By August 2001 the $40 million mark was within reach. A new campaign was formed — “Campaign for Greensboro College: A Promise to Keep” is divided into two consecutive $30 million drives, the first of which is now in its silent phase. By 2013, the year of the college’s 175th anniversary, fund-raising since Williams’ arrival could approach $100 million.

“Greensboro College has been what you’d call a landlock institution,” he says. “We’ve got 40 acres sitting right here in the historic district with residential all around us, and that’s been somewhat of a hindrance in developing programs and activities.

“Two years ago, we bought an old YMCA that’s a block and a half away. Where student activities had been housed in a 10,000-square-foot building, they’re now in a 74,000-square-foot building. This year, we bought a 30-acre tract a half-mile from here that we’re converting into a sports park. Student housing’s also been an issue for us — we recently bought a motel and converted it into the Inn at Greensboro College, and 110 students are living there. These are the gains we’ve made that we need to consolidate.”

Williams’ competitive itch still must be scratched, whether he’s at work or play. His new knees allow him to take advantage of the racquetball courts on campus — when queried as to how often he plays, he asks a visitor, “do you want to go play now?”

He got into competitive cycling in his 40s, following Jay’s lead via a hand-me-down bike. “It was easy on the knees — the best activity for you because there’s no impact involved,” say Williams, who, while only infrequently riding competitively on weekends, still manages 20-mile excursions after work three or four days a week. Then there’s the occasional round of golf and the social and business opportunities it brings.

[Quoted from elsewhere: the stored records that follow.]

## BaO (P4/nmm)
r2SCANh results
V/N: 20.4 Å^3/atom

## Cl4CsOU (P4/m)
r2SCAN meta-GGA results
G: 12 GPa
Young modulus: 30 GPa

## NaCuSc2S4 (R3m)
r2SCAN meta-GGA results
V/N: 19.1 Å^3/atom

## Be2LaRh3 (P6/mmm)
r2SCAN meta-GGA results
ρ_calc: 8.75 g/cc
decomposition energy ΔEd (compound minus competing phases): -3 meV per atom
density of states at the Fermi energy: 0.41 per eV per atom

## NaTlSn2 (P4/mmm)
r2SCAN meta-GGA results
enthalpy of formation: -0.06 eV/atom

## CrF10Mn3 (P-1)
DFT (PBE) results
V/N: 13.7 Å^3/atom

## BaLiP7 (R3m)
r2SCAN meta-GGA results
V/N: 27.3 Å^3/atom

## Be2ZrSiN4 (I-42m)
r2SCAN meta-GGA results
calculated bandgap: 3.28 eV

## F4SrZn (I41/a)
HSE06 hybrid DFT results
calculated bandgap: 7.61 eV

## Bi2O2(SeO3) (Cmc21)
r2SCAN meta-GGA results
ρ_calc: 7.83 g/cc
cohesive energy per atom: 3.81 eV/atom

## Al2CrFeO6 (R3)
r2SCAN+U results
V/N: 9.2 Å^3/atom

## Ni6PtSb (P-6m2)
r2SCAN meta-GGA results
maximum magnetic moment on an individual atom: 0.56 μ_B
saturation magnetisation μ_0M_s: 0.38 T
spin polarization ratio at the Fermi energy (absolute value): 66 %
energy gain of the FM state over the most stable alternative spin configuration: 9 meV per magnetic atom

Simulation summary

| Compound | Case | Theory | Remark | Result |
|---|---|---|---|---|
| bare TiN(100) | reaction Ru(tmm)(CO)3 → Ru(tmm)(CO)2* + CO* (Ru(tmm)(CO)3 = tricarbonyl(trimethylenemethane)ruthenium) at a full inhibitor layer of aniline (bound by aniline → C6H6N* + ½ H2; 4.5 per nm²), 1.78 nm² cell | r2SCAN+rVV10 | not checked against measurements; from a constrained structure, not a true saddle; its electronic state is in doubt; the inhibitors move aside, over an unknown barrier | transition-state energy (relative to the separated reactants) 4.18 eV; activation barrier (from the adsorbed state) 4.60 eV; shift of the transition-state energy by the inhibitor (inhibited less uninhibited surface, each at its best site) 4.95 eV |
| Pt(MeCp)Me3 adsorbed on hydroxylated bixbyite Y2O3(111), with 3.1 bridging OH per nm² | molecularly adsorbed at 0.52 per nm² | r2SCAN+rVV10 | - | net Bader charge on the adsorbate -0.04 e; vacuum level shift on adsorption 0.02 eV |
| one Y atom on suspended graphene with a H-saturated double vacancy, each of its 4 edge atoms bearing one H | - | r2SCAN+rVV10 | this method missed its lab check | binding energy (at its deepest site, against the free atom, positive if bound) 2.86 eV; energy relative to the free atom (at the transition state for passing through) -0.73 eV; energy relative to bulk Y (at its deepest site) 1.48 eV; energy relative to bulk Y (at the transition state for passing through) 3.60 eV; energy relative to an adatom on the pristine sheet (at its deepest site) -1.11 eV; energy relative to an adatom on the pristine sheet (at the transition state for passing through) 1.02 eV |
| Σ43 (761)[-111] symmetric tilt grain boundary in bcc Ta | - | PBEsol+SOC + Landauer transport | the same calculation in r2SCAN missed its lab check; may depend on the cell's size | specific resistance 0.479 fΩ m²; mean electron reflection probability 45.6 %; Landauer conductance per area 0.9525 ×10¹⁵ S/m² |
| dissociation of adsorbed CH₃NH₂ into adsorbed CH₃NH and H on Ru(101̄1) | - | harmonic transition-state theory on optB88-vdW//rev-vdW-DF2 | the same calculation in rev-vdW-DF2 missed its lab check on barriers | log10 of the forward rate constant in s⁻¹ (200 °C) 4.3; log10 of the forward rate constant in s⁻¹ (300 °C) 5.7; log10 of the forward rate constant in s⁻¹ (400 °C) 6.7; log10 of the backward rate constant in s⁻¹ (300 °C, per site at unit coverages) 1.7; log10 of the reaction probability per collision from the gas (300 °C) 0.0 |
| the reaction cyclo[CH2CHCHCHCHCH]* → C6H6* + H* on Co(0001) | - | RPBE//rev-vdW-DF2 | not checked against measurements | reaction energy (each species adsorbed separately) -0.47 eV |
| AlCl* + H* → Al* + HCl* on the W(110) surface | - | harmonic transition-state theory on r2SCAN+rVV10//rev-vdW-DF2 | the same calculation in rev-vdW-DF2 missed its lab check on barriers | log10 of the forward rate constant in s⁻¹ (200 °C, per site at unit coverages) -13.7; log10 of the forward rate constant in s⁻¹ (300 °C, per site at unit coverages) -9.0; log10 of the forward rate constant in s⁻¹ (400 °C, per site at unit coverages) -5.6; log10 of the backward rate constant in s⁻¹ (300 °C, per site at unit coverages) 11.8 |
| dissociative electron attachment to gas-phase SbHCl₂ yielding H⁻ and SbCl₂ | - | B2GP-PLYP-D3(BJ)//ωB97X-D3(BJ) | not checked against measurements | thermochemical threshold energy at 0 K 2.00 eV |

Fall Saturdays are reserved for Wake Forest football games, where he inherited four season tickets from his father when he passed away. Jay, also a Wake graduate, doesn’t buy season tickets — “I’m content to mooch off my dad,” he says.

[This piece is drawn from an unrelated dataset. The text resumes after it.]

Formula  Space group  Method  Result  lab value
intermetallic Ti4InBi  Cmmm  DFT-r2SCAN  density of states at the Fermi energy 0.78 per eV per atom  -
Na2CrO4·4H2O  P21/c  r2SCAN shifted to the HSE06 gap  index of refraction for 589 nm light polarized perpendicular to the bc-plane 1.66; b-axis refractive index at 589 nm 1.67; refractive index along the c axis at 589 nm 1.70  Na2CrO4(H2O)4 (phase not stated): refractive index 1.561 (at 589 nm, greatest principal value), refractive index 1.321 (at 589 nm, least principal value)
potassium sodium vanadium iodide (K3Na3VI8)  R-3m  r2SCAN+U+rVV10  mean Bader effective charge QB of K 0.82 e; mean Bader effective charge QB of Na 0.87 e; mean Bader effective charge QB of V 1.25 e; mean Bader effective charge QB of I -0.79 e  -
lanthanum zinc phosphide (LaZn3P3)  Pnma  DFT-r2SCAN  me*[001] 0.28 m_e; me* along b 0.29 m_e; electron m* (∥ a) 0.63 m_e  -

When Greensboro College doesn’t have a home basketball game and Wake Forest does, Williams can be found at Joel Coliseum, displaying the same fervor and intensity he brought to the football field just a few miles away more than 40 years ago.

It’s that passion that doesn’t allow him to listen to Demon Deacon basketball games on radio or watch on TV. “I might have it on and I’ll check the score when I walk past, but I will not sit and watch or listen to them,” he says. “I can be very objective watching other teams play, but my objectivity goes away when Wake Forest plays. I have promised Judith that I am not going to have my heart attack watching sports, that I’ll have mine playing sports.”

An ordained minister who enjoys working Sundays from time to time — he’ll substitute preach at Rumple Presbyterian Church in Blowing Rock, where he and Judith maintain a summer home, this month — Williams thinks often about a church ministry in the future.

“When I was younger, I don’t think I had the patience for that assignment, and I’ve admired those who do,” he says. “I have never allowed myself to forget that I did have a sense of calling at one time that said to me there’s a special work that God wants me to perform. I’m still open to that at any time.”